Kabbalah and nosh at Glasto
Festival-goers 'intrigued' by Jewish tent in the Glastonbury quagmire
For muddy Glastonbury festival-goers already worn out by Friday evening, the Jewish tent was a place for a musical Shabbat service, relaxation and meditation.
The festival attracted around 200,000 people to Worthy Farm in Somerset. The tent, run by Daniel Silverstein, one of the co-founders of alternative Jewish collective Moishe House, has become a festival staple and an object of curiosity for passers-by.
The white, Bedouin style tent with a painted blue sign, close to the festival's Healing Fields, had a 900 watt sound-system for the party on Friday night.
Mr Silverstein, a trainee rabbi and performance poet said: "We've run arts and crafts, we've done music and poetry, origami and make-your-own-lovely Hebraica.
"On Friday night we had so many people join us for Kabbalat Shabbat, which we turned it into a cocktail party, there was lots of raucous singing and dancing. We also led a mini Friday night service. On Saturday people were just popping in to chill out, and eat kosher food, we've mainly giving out stuff to nosh on, like hummus and crisps. I led a kabbalistic meditation session."
Mr Silverstein said the tent attracted a diverse group of people. "We had people staying for five minutes and some for hours. We met Israelis who came from Israel specifically for Glastonbury and at least 200 Jews popped in, of varying different degrees of religiosity, and some who weren't connected or involved at all. We also had around 500 people who weren't Jewish at all and were just interested in seeing what was going on.
"We met at least 10 religious Jews who kept Shabbat and wanted to keep kosher and they were so pleased that there was something for them.
"I've been coming here for about 15 years and it's a kind of pilgrimage for me.
"It's one of the world's biggest and best festivals but has this genuinely alternative feel to it.
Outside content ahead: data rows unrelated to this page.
# Learned estimates of DFT results for materials that may not exist

Task: estimate the ML-DFT-r2SCAN result for Ba2Ta2O7 (Cmc21).
Answer: electronic permittivity 4.28

Task: estimate the ML-HSE06, on the structure from r2SCAN result for LaGaSe2 (Pm).
Answer: electronic permittivity in HSE06 10.9

Q: What does ML-DFT-r2SCAN give for Zr6Po2Se15S4O3 (Amm2)?
A: The electronic permittivity by r2SCAN is 9.7.

Task: estimate the ML-DFT-r2SCAN result for Ba<sub>2</sub>GaNbO<sub>6</sub> (C2/m, #12).
Answer: electronic permittivity 4.69

Task: estimate the ML-r2SCAN and HSE06 result for Ba<sub>2</sub>Sr<sub>4</sub>Cu<sub>3</sub>Te<sub>2</sub>WO<sub>18</sub> (I4/mmm, #139).
Answer: electronic permittivity 4.31

Q: What does ML-DFT-r2SCAN give for Zn<sub>2</sub>VN<sub>3</sub> (P3m1, #156)?
A: The electronic permittivity by r2SCAN is 9.7.

Task: estimate the ML-DFT-r2SCAN result for ZnCd<sub>4</sub>Se<sub>5</sub> (I-4, #82).
Answer: electronic permittivity by r2SCAN 6.55

Task: estimate the ML-DFT-HSE06 result for Ag<sub>2</sub>HfSiO<sub>5</sub> (Cmcm, #63).
Answer: electronic permittivity 3.90

Q: What does ML-DFT-r2SCAN give for Se<sub>2</sub>P<sub>3</sub> (Pnma, #62)?
A: The electronic permittivity is 7.84.

Task: estimate the ML-HSE06, on the structure from r2SCANh result for Zn<sub>2</sub>N<sub>5</sub>Br (C2, #5).
Answer: electronic permittivity in HSE06 3.09

Task: estimate the ML-DFT-HSE06 result for BaMn3S4 (P3121).
Answer: electronic permittivity 5.15

Q: What does ML-DFT-HSE06 give for Ba<sub>9</sub>Ti<sub>4</sub>VCr<sub>2</sub>O<sub>21</sub> (P-1, #2)?
A: The electronic permittivity is 4.77.

Task: estimate the ML-DFT-r2SCAN result for Rb<sub>2</sub>CdSnTe<sub>4</sub> (I-42m, #121).
Answer: electronic permittivity by r2SCAN 6.48

Task: estimate the ML-DFT-r2SCAN result for MnCdSiO5 (C2/c).
Answer: electronic permittivity 5.22

Task: estimate the ML-DFT-HSE06 result for Li<sub>2</sub>Hf<sub>2</sub>Sn<sub>2</sub>P<sub>4</sub>O<sub>17</sub> (P2<sub>1</sub>2<sub>1</sub>2<sub>1</sub>, #19).
Answer: electronic permittivity 3.03

Q: What does ML-r2SCAN and r2SCAN+rVV10 give for Ag(Hf<sub>4</sub>H<sub>4</sub>N<sub>2</sub>)(NO<sub>2</sub>) (C2/c, #15)?
A: The electronic permittivity is 6.10.

Q: What does ML-DFT-r2SCAN give for BaCaO2 (Pnma)?
A: The electronic permittivity is 3.79.

Q: What does ML-DFT-r2SCAN give for RbNaLiRhF<sub>6</sub> (P4mm, #99)?
A: The electronic permittivity by r2SCAN is 2.37.

Task: estimate the ML-DFT-HSE06 result for Zr<sub>9</sub>Sc<sub>4</sub>Al<sub>8</sub>O<sub>36</sub> (P-1, #2).
Answer: electronic permittivity 4.03

Q: What does ML-r2SCAN and r2SCAN+rVV10 give for CaCd<sub>4</sub>Se<sub>5</sub> (R3m, #160)?
A: The electronic permittivity is 5.67.

Task: estimate the ML-DFT-HSE06 result for KMg<sub>4</sub>Sb<sub>3</sub> (P4/mmm, #123).
Answer: electronic permittivity 7.85

Q: What does ML-DFT-HSE06 give for TiPb<sub>3</sub>O<sub>8</sub> (Ia-3, #206)?
A: The electronic permittivity is 6.06.

Q: What does ML-DFT-HSE06 give for Y2SiO4Se (Pbcm)?
A: The electronic permittivity is 4.47.

Task: estimate the ML-HSE06, on the structure from r2SCAN+U result for Sr2Si3O9 (P21).
Answer: electronic permittivity 2.54

Q: What does ML-DFT-r2SCAN give for Nb<sub>3</sub>Ge<sub>7</sub>As<sub>3</sub>Os<sub>3</sub>Ru<sub>6</sub> (Fm-3m, #225)?
A: The electronic permittivity is 24.8.

Q: What does ML-r2SCAN+U and HSE06 give for Ba<sub>2</sub>MoO<sub>5</sub> (P2<sub>1</sub>2<sub>1</sub>2<sub>1</sub>, #19)?
A: The electronic permittivity is 4.01.

Task: estimate the ML-r2SCAN and r2SCAN+rVV10 result for LaLiTe<sub>2</sub> (P-42<sub>1</sub>m, #113).
Answer: electronic permittivity 7.27

Task: estimate the ML-DFT-HSE06 result for Cs<sub>2</sub>LiFeF<sub>6</sub> (Fm-3m, #225).
Answer: electronic permittivity 2.39

Q: What does ML-r2SCAN and r2SCAN+rVV10 give for CsKMoSe<sub>4</sub> (P2<sub>1</sub>/m, #11)?
A: The electronic permittivity is 5.10.

Q: What does ML-DFT-r2SCAN give for Rb2HgB9Se9 (P-1)?
A: The electronic permittivity is 4.28.

Q: What does ML-DFT-r2SCAN give for Zn<sub>2</sub>ScTaO<sub>6</sub> (Cmme, #67)?
A: The electronic permittivity by r2SCAN is 4.50.

Task: estimate the ML-DFT-r2SCAN result for TiMnP<sub>4</sub>SO<sub>10</sub> (C2/c, #15).
Answer: electronic permittivity 3.35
A fitted model's guesses (not simulated directly).

When NaGa(CN2)2 (Pbcn, No. 60) is calculated with ML-r2SCAN meta-GGA, the hole mass is 1.96 m_e.
We ran ML-r2SCAN meta-GGA on the (118) facet of Fe2Co2Al (I4/mmm, No. 139) and found that its surface energy is 2.69 J/m2.
When Hf4Zr4Ti3Si3O2 (R-3m, No. 166) is calculated with ML-r2SCAN meta-GGA, the shear modulus is 85 GPa.
When the (111) facet of Ce3Sb5 (Cmcm, No. 63) is calculated with ML-r2SCAN meta-GGA, the work function is 3.85 eV.
We ran ML-r2SCAN meta-GGA on NiRuLi4 (P2_1, No. 4) and found that its predicted band gap is 0.00 eV.
We ran ML-HSE06 hybrid DFT on the (001) facet of SnMn2Si2O7 (C2/c, No. 15) (from the bulk band edges) and found that its ionization energy is 6.17 eV.
When BaSe (P63/mmc) is calculated with ML-r2SCAN+rVV10, the hole mass is 0.74 m_e.
We ran ML-G0W0 with spin-orbit coupling on Cd14TiSe16 (P-421m) and found that its predicted band gap is 1.78 eV.
We ran ML-r2SCAN meta-GGA on La3IrAs (Cmcm, No. 63) and found that its phonon-limited resistivity at 300 K is 147 μΩ cm.
We ran ML-r2SCAN+rVV10 on Cs(100) grown on Sb2Te3(0001) (remark: this method failed a lab check) and found that its work of separation is 0.71 J/m².
We ran an ML model of the study of adsorption in HSE06 (starting from r2SCAN's structures) on the (001) facet of PdCo4Si (C2/m, No. 12) and found that its adsorption energy of H by HSE06 is -0.31 eV.
We ran ML-r2SCAN meta-GGA on amorphous Si0.57P0.21Mg0.22O1.89 (remark: a learned potential made the glass) and found that its static dielectric constant is 4.86.
We ran ML-r2SCAN+rVV10 on LaS(100) grown on Bi2S3(100) (remark: this method failed a lab check) and found that its work of separation is 1.17 J/m².
When an interstitial Pt atom (Pt_i) in Zr3N4 (Pnma, No. 62) (at the chemical potential limit most favorable to the defect) is calculated with ML-r2SCAN with HSE06 band edges (remark: further charges may be stable), the formation energy with Fermi level in mid gap is 4.83 eV.
When a dilute Ga dopant in Ni (Fm-3m, No. 225) is calculated with ML-r2SCAN meta-GGA, the heat of solution from its element is -0.98 eV.
We ran ML-r2SCAN+rVV10 with HSE06 band edges on Nb(110)/MoTe2 monolayer (remark: this method failed a lab check) and found that its electron barrier is 0.62 eV.
When LiBe2Cu2H4N (Pm, No. 6) is calculated with ML-HSE06 hybrid DFT, the predicted band gap is 2.04 eV.
We ran ML-r2SCAN meta-GGA on a PtBi2/Ga2AsSb(110) stack and found that its interface energy is 0.61 J/m².
When a-Ti0.7Y0.3O1.85 deposited on 4H-SiC is calculated with ML-r2SCAN with hybrid band edges (remark: a learned potential made the glass; this method failed a lab check), the electron barrier is -0.37 eV.
We ran ML-r2SCAN+rVV10 with HSE06 band edges on tetragonal CaF2(100) with a NiS(11-20) overlayer, lattice match 2 (remark: this method failed a lab check) and found that its electron barrier is 4.07 eV.
When K3U2TiO9 (P3m1, No. 156) is calculated with ML-r2SCAN+U, the predicted band gap is 1.58 eV.
We ran ML-r2SCAN meta-GGA on Ag12SeS3O18 (Fm-3m, No. 225) and found that its static dielectric constant is 11.8.
We ran ML-HSE06 with spin–orbit coupling on In0.125Ga0.875As0.3125P0.6875/InxAl1−xP (x = 0.5), strained to GaAs (110) (remark: this method failed a lab check) and found that its hole barrier from the first layer into the second is 0.49 eV.
When a Mn3Zr/a-HfO2 stack is calculated with ML-r2SCAN meta-GGA (remark: a learned potential made the glass; this method failed a lab check), the effective work function is 3.65 eV.
When Li3TlF6 (R3, No. 146) is calculated with ML-r2SCAN+rVV10, the mean electron effective mass is 0.88 m_e.
We ran ML-r2SCAN+rVV10 on K11Cd2Sb5 (P-1, No. 2) and found that its mean electron effective mass is 0.223 m_e.
When La6SnAs4 (Cmcm) is calculated with ML-r2SCAN+rVV10, the predicted band gap is 0.00 eV.
When Ca3In3W4N13 (P2/m) is calculated with ML-r2SCAN meta-GGA, the hole mass is 2.06 m_e.
When Sb2S3O12 (P2_1/c, No. 14) is calculated with ML-r2SCAN+rVV10, the hole mass is 4.4 m_e.
We ran ML-r2SCAN+rVV10 with HSE06 band edges on the CdSnAs2(110)/ZnSiO3(100) heterojunction and found that its valence offset (film less substrate) is 2.84 eV.
When the (001) facet of Ni3Zr (Pnma, No. 62) is calculated with ML-r2SCAN meta-GGA, the work function is 4.41 eV.
When Fm-3m Rh(111) on Pnma Cr3C(010), fit 2 is calculated with ML-r2SCAN+rVV10 (remark: this method failed a lab check), the work of separation is 6.15 J/m².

It has such a special spirit and vibrancy."
The tent was run by Moishe House this year, and supported by the Pears Foundation, Jeneration and the Stanley Kalms Foundation.
Mr Silverstein said he hoped the tent would move to a bigger and more prominent position in 2013. "We've asked the organisers to move us to a new place next year, where it can hopefully get even bigger."